Robot vision systems should be fast, to enhance the reaction times of robots to events in the visual world, capable of solving multiple vision problems simultaneously, and aware of their limitations. These properties are critical for robotic safety and collaboration. Safety is enhanced by faster reaction times (e.g. a car faster to detect obstacles has more room to stop before hitting them) and self-awareness (e.g., a robot should choose to stop to operate in situations that it deems too hard to be successful in). Collaboration is enhanced by scalability (which allows co-robots to solve more problems and thus behave more like human collaborators) and self-awareness (which simplifies the division of tasks between humans and robots, or teams of robots, with different skills). However, these properties have not been the focus of computer vision research, which has mostly addressed the design of networks that solve single tasks, usually requiring heavy computation and relatively low frame rates, and simply attempt to process all examples without any consideration for how difficult they are. This project addresses all these challenges, laying the foundation for a new generation of robotic perception systems that are more efficient, scalable, and self-aware. The research has applicability in areas of societal relevance, such as manufacturing, self-driving vehicles, intelligent systems, assisted living, homeland security, etc. Educationally, the project will provide exciting opportunities for both graduate and undergraduate research.

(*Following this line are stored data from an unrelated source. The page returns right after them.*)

{"compound": "Dy0.8Mg0.2O1.4 in contact with gallium antimonide", "method": "ML-r2SCAN with hybrid band edges", "remark": "a learned potential made the glass; this method failed a lab check; 4f levels left out", "conduction band discontinuity ΔEc (positive if higher in Dy0.8Mg0.2O1.4) [eV]": 2.0}
{"compound": "Sc2GeAs", "space_group": "I41/amd", "method": "ML-r²SCAN", "shear modulus [GPa]": 43}
{"compound": "Hf2N (dihafnium nitride)", "space_group": "I4/mcm", "method": "ML-PBEsol with spin–orbit coupling", "resistivity ρ at 300 K [μΩ cm]": 32}
{"compound": "Sm4Re3Al5", "space_group": "Amm2", "method": "ML-r²SCAN", "ωp [eV]": 2.1}
{"compound": "amorphous B74Si17O9 at 2.712 g/cm³", "method": "ML-r2SCAN+rVV10", "remark": "a learned potential made the glass", "elastic modulus [GPa]": 296}
{"compound": "Sr3CaPo4", "space_group": "Cmmm", "method": "ML-HSE06", "predicted band gap [eV]": 2.1}
{"compound": "BaGe0.5Ti0.5O3/strontium titanate interface on a (001) KTaO3 substrate", "method": "an ML model of a dielectric-dependent hybrid with spin–orbit coupling", "remark": "this method failed a lab check", "conduction band discontinuity ΔEc (positive if higher in SrTiO3) [eV]": -0.7}
{"compound": "Sn(SO4)2 (tin(IV) sulfate)", "space_group": "P-3", "method": "ML-r²SCAN", "remark": "without LO-TO splitting", "highest phonon wavenumber at q = 0 (without LO–TO splitting) [cm-1]": 1354}
{"compound": "ordered Hf1.5Ti1.5Ge2C (11-20)", "space_group": "P-31m", "method": "ML-r2SCAN+rVV10", "surface formation energy [J/m^2]": 2.1}
{"compound": "K2HfCl2F4", "space_group": "C2/m", "method": "ML-HSE06", "predicted band gap [eV]": 7.2}
{"compound": "Zn5O4S", "space_group": "Imm2", "system": "F-for-O substitution (F_{O}), at the chemical potential limit most favorable to the defect", "method": "ML-r2SCAN+rVV10 with HSE06 band edges", "remark": "further charges may be stable", "formation energy with the Fermi level at midgap [eV]": -0.4}
{"compound": "Ca2Ga3Ni6Sn4P8Pd2", "space_group": "P4mm", "method": "ML-HSE06", "predicted band gap [eV]": 0.0}
{"compound": "FeRhIr2", "space_group": "P312", "system": "(0001) surface", "method": "an ML model of the study of adsorption in HSE06 (starting from r2SCAN's structures)", "energy of adsorption of OH from the Heyd–Scuseria–Ernzerhof (HSE06) functional [eV]": 0.2}
{"compound": "Ti5Re4Sb", "space_group": "P4/m", "method": "ML-r²SCAN", "K0 [GPa]": 209}
{"compound": "germanium selenide (001) [Pnma]/calcium fluoride (111) [Fm-3m] junction", "method": "ML-r2SCAN+rVV10 with HSE06 band edges", "valence band discontinuity ΔEv (positive if higher in GeSe) [eV]": 4.8}
{"compound": "NaMoO4F", "space_group": "C2/m", "method": "ML-r²SCAN", "electron effective mass [m_e]": 10}
{"compound": "Y6OsI10 (100)", "space_group": "P-1", "system": "from the bulk band edges", "method": "ML-HSE06", "VBM depth below vacuum [eV]": 4.4}
{"compound": "amorphous Te-Si (32 at.% Si, balance Te)", "method": "ML-HSE06", "remark": "a learned potential made the glass", "predicted gap without tail states [eV]": 1.8}
{"compound": "CaMgGe", "space_group": "Pnma", "system": "Al on Mg's site", "method": "ML-r2SCAN with HSE06 band edges", "remark": "further charges may be stable", "(+/0) thermodynamic transition level above the valence band edge [eV]": 0.3}
{"compound": "iridium(001) coating on Ca-terminated calcium stannate (010)", "method": "ML-r2SCAN+rVV10 with HSE06 band edges", "n-type Schottky barrier height [eV]": 0.9}
{"compound": "In2TaSe4 (001)", "space_group": "I4/mmm", "method": "ML-r2SCAN+rVV10", "electron work function [eV]": 4.3}
{"compound": "ZrInP2Pd5", "space_group": "P4/mmm", "method": "ML-r²SCAN", "shear modulus [GPa]": 49}
{"compound": "PaS2Cl", "space_group": "Pmmn", "method": "ML-r2SCAN+rVV10", "electron effective mass [m_e]": 6}
{"compound": "Tl2Ag2TiSe4", "space_group": "C222", "method": "ML-r2SCAN+rVV10", "K0 [GPa]": 32}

Formula & Space group & Theory & Enthalpy of formation [eV/atom] \\
\hline
trigonal Hf$_6$Al$_2$SbPtAu$_2$ & #156 & ML-r2SCAN & -0.64 \\
tetragonal ZrRuB & #129 & ML-vdW-DF3-opt2 & -0.65 \\
tetragonal Ga$_2$SiS & #122 & ML-HSE06 & -0.34 \\
rhombohedral K$_2$LiRh$_3$F$_{12}$ & #166 & ML-r2SCAN & -2.27 \\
Estimates from a network trained on simulations for materials that may not exist (not simulated directly)

We ran ML-r2SCAN with hybrid band edges on an amorphous Hf0.7In0.3O1.85 gate dielectric on gallium nitride (remark: a learned potential made the glass; this method failed a lab check) and found that its electron barrier is 0.48 eV.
Estimates, from a fitted model

compound | ML-estimated electrical resistivity [μΩ cm]
YNIn (Pnma): 49.5
Ta0.9Nb0.1C0.93: 32.2
Sc2CdSi2: 46.4
CeAl2Fe2: 120
EuAg1.116Li0.744As2: 188
SrFeCo3NiAs5: 117
Sm3MgN: 112
Ti4Zn2O: 95
Ca5Ga3: 53
Ca5CuSn3: 88
Ho2Rh2Pb: 39.6
GdPb3B: 81
CsRu2Sb2: 126
Ge4Ta5: 139
BiP: 133
CsPd2Se2: 198
YPd2: 33.0
Pt3Tl2Se2: 131
Hf0.9Yb0.1C0.967: 51
Ti2MnC: 80
AsNi2: 66
Ir2O6Tl: 62
Ta0.95Er0.05Se2: 282
Sm4Ge6Rh7: 80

Machine-learning estimates (not simulated directly)

ML-r2SCAN run on Hf₁₀Mn₅Co₆Te₆ (Cmcm), (021)-oriented surface finished: surface energy = 1.2 J/m2
ML-HSE06 run on Bi2Al4O9 (Pbam), N on O's site (remark: further charges may be stable) finished: transition level above valence band (0/-1) = 1.7 eV
ML-r2SCAN+U run on RbNpVO₆ (P4mm) finished: bulk modulus = 53 GPa
ML-r2SCAN+rVV10 with HSE06 band edges run on monolayer WSi2N4 on Pb(110) (remark: this method failed a lab check) finished: electron barrier = 0.6 eV
ML-r2SCAN run on CaPt2P2 (I4/mmm) (remark: without LO-TO splitting) finished: top optical phonon = 434 cm-1
ML-r2SCAN run on Ge (germanium) (I4₁/amd), dilute limit of La doping finished: heat of solution from its element = -0.2 eV
ML-HSE06 run on SrSnSe₂ (R3̄), (101̄1)-oriented surface, from the bulk band edges finished: ionization energy = 4.5 eV
ML-r2SCAN with HSE06 band edges run on PbUO₄ (lead uranate) (Pbcm), F_O defect, growth conditions most conducive to defect formation (remark: further charges may be stable) finished: formation energy with Fermi level in mid gap = 0.1 eV
ML-r2SCAN run on RhGe₂ (Fm3̄m), (110)-oriented surface finished: work function = 4.7 eV
ML-r2SCAN+U run on Ca₆GaRh₃O₁₂ (R32) finished: shear modulus = 62 GPa
ML-r2SCAN with HSE06 band edges run on Li₂YCuP₂ (C2), Ni_Cu defect (remark: further charges may be stable) finished: transition level above valence band (0/-1) = 0.5 eV
ML-r2SCAN run on Hf₂ZrS₃O₁₅ (P1̄) finished: bulk modulus = 62 GPa
ML-r2SCAN+rVV10 run on amorphous Ti64Nb29Bi7 oxide (remark: a learned potential made the glass) finished: Young's modulus = 101 GPa
ML-PBE0 run on SiO2 (P3221), N on O's site (remark: further charges may be stable) finished: transition level above valence band (0/-1) = 4.3 eV
ML-r2SCAN run on melt-quenched amorphous Hf₂₂Zr₇₈ (remark: a learned potential made the glass; the modulus is about 15% above a fully relaxed glass's) finished: Young's modulus = 67 GPa
ML-r2SCAN with HSE06's shift run on glassy Ta₀.₇₈Sr₀.₂₂O₂.₁₇ (remark: a learned potential made the glass; this method failed a lab check) finished: predicted Tauc gap = 4.8 eV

{"compound": "CaMgPd2Ge2", "space_group": "P-3m1", "method": "ML-r²SCAN", "plasma frequency [eV]": 5.69}
{"compound": "SrCa5S6", "space_group": "C2/m", "system": "(023) surface, from the bulk band edges", "method": "ML-HSE06", "valence band maximum below the vacuum level [eV]": 5.34}
{"compound": "In0.5Ga0.5As0.9375Sb0.0625/AlP0.375Sb0.625 on GaAs(001)", "method": "ML-HSE06 with spin–orbit coupling", "remark": "this method failed a lab check", "valence band step from AlP0.375Sb0.625 to In0.5Ga0.5As0.9375Sb0.0625 [eV]": 0.01}
{"compound": "BeCd4BTe5Se", "space_group": "P212121", "system": "Be on Cd's site", "method": "ML-HSE06", "remark": "further charges may be stable", "(0/+) donor level above the valence band [eV]": 0.01}
{"compound": "Ca4Y2Mn3Al9", "space_group": "P-3m1", "method": "ML-r²SCAN", "G [GPa]": 48.4}
{"compound": "BeSiP2", "space_group": "I-42d", "system": "Si on Be's site", "method": "ML-DD-RSH-CAM", "remark": "further charges may be stable", "(0/+) donor level above the valence band [eV]": 1.81}
{"compound": "Sr3Bi2IrRhSe4S", "space_group": "P-1", "method": "ML-r2SCAN+rVV10", "formation energy [eV/atom]": -1.23}
{"compound": "Cmc21 Si2N2O(100) on Fm-3m CsF(110)", "method": "ML-r2SCAN+rVV10 with HSE06 band edges", "valence band step from CsF to Si2N2O [eV]": -1.98}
At the ML-r2SCAN+U level, trigonal Cs2Li6AlFeO8 in No. 143 shows an effective hole mass of 11.6 m₀.

At the ML-r2SCAN level, Y2S2(CN2) in P63/mmc shows a me* of 0.95 m₀.

At the ML-r2SCAN level, orthorhombic Hf3NbSn2C2 in No. 47 shows an ωp of 4.65 eV.

At the ML-PBEsol level, a neutral O monovacancy in monoclinic Ga2Al3O8 in No. 12 (O-rich) shows an E_f of -0.22 eV.

According to ML-r2SCAN, a (100)-oriented surface of orthorhombic Mn2Al9 in No. 63 has a surface energy of 1.31 J/m2.

According to ML-r2SCAN, triclinic Nd3InSe6 in No. 1 has an electronic dielectric constant of 8.0.

According to ML-r2SCAN+rVV10, the Ca(001)/Pt2Si(112) interface (remark: this method failed a lab check) has a work of separation (WoS) of 2.75 J/m2.

According to ML-r2SCAN+rVV10, Li6PaIr6 in R-3 has an ωp of 3.52 eV.

At the ML-HSE06 level, trigonal CuSnSb in No. 156 shows a predicted energy band gap of 0.00 eV.

At the ML-HSE06+D3 level, orthorhombic Lu2Mg6Cd3Te13 in No. 61 shows a predicted energy band gap of 1.86 eV.

At the ML-HSE06 with spin–orbit coupling level, the Zn0.0625Cd0.75Mg0.1875S/InxAl1−xP (x = 0.5) heterojunction on a (001) GaAs substrate (remark: this method failed a lab check) shows a valence band offset of Zn0.0625Cd0.75Mg0.1875S with respect to In0.5Al0.5P of -0.86 eV.

According to ML-HSE06, a (011)-oriented surface of monoclinic hafnium fluoride (HfF4) in No. 14 (from the bulk band edges) has an ionization potential of 12.01 eV.

According to ML-r2SCAN, hexagonal Sr8Pt3RhN8 in No. 174 has a predicted energy band gap of 0.00 eV.

At the ML-r2SCAN+rVV10 with HSE06 band edges level, the V(110)/rutile-structured SiO2(110) interface shows an electron injection barrier of 3.48 eV.

According to ML-r2SCAN+rVV10 with HSE06 band edges, the PdBi2/1L-SnS contact (remark: this method failed a lab check) has an electron injection barrier of 0.79 eV.

At the ML-HSE06 level, a (010)-oriented surface of monoclinic CuInSeS in No. 9 (from the bulk band edges) shows an ionization potential of 5.69 eV.

According to ML-r2SCAN, ZnSe(110) covered by NbIr has a specific interfacial energy of 1.13 J/m2.

At the ML-r2SCAN level, monoclinic Na6Al2H13 in No. 5 shows a static dielectric constant κ of 9.5.

At the ML-r2SCAN level, a (2-1-11)-oriented surface of trigonal AuZnGe in No. 153 shows a surface energy of 0.67 J/m2.

At the ML-r2SCAN level, Sb and Sc on each other's sites in ScSb2 in Cmcm (charge: 0) shows a defect formation energy E_form of a closely spaced antisite pair of 2.40 eV.

At the ML-r2SCAN level, monoclinic Cu3B2As4Pd2O18 in No. 15 shows an effective hole mass of 11.0 m₀.

At the ML-r2SCAN level, Sc4SnS8 in R3m shows an effective hole mass of 1.43 m₀.

At the ML-r2SCAN level, GaSb(110) covered by TiZn2 shows a specific interfacial energy of 0.74 J/m2.

According to ML-HSE06 with spin–orbit coupling, the Si1−xGex (x = 0.15625)/GaP1−xSbx (x = 0.5) heterojunction on a (001) Si0.5Ge0.5 substrate (remark: this method failed a lab check) has a conduction band offset of GaP0.5Sb0.5 with respect to Si0.84375Ge0.15625 of 0.56 eV.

This project pursues a research agenda composed of several integrated contributions that advance the state of the art in deep learning for robotic vison. This includes 1) novel neural network quantization techniques that address the quantization of both network weights and activations, leading to deep learning models that can be fully implemented with binary operations, significantly enhancing the speed of all AI computations; 2) new families of networks that exploit extensive parameter sharing to achieve scalable inference for task ecologies, substantially increasing the number of networks that can be cached in a processor and, therefore, the number of vision problems that can be solved simultaneously by a robot; 3) new network architectures for self-aware deep learning, capable of assessing the difficulty of each example, predicting failures, and refusing to process examples that are too difficult, so as to mitigate the possibility of catastrophic errors.
This award reflects NSF's statutory mission and has been deemed worthy of support through evaluation using the Foundation's intellectual merit and broader impacts review criteria.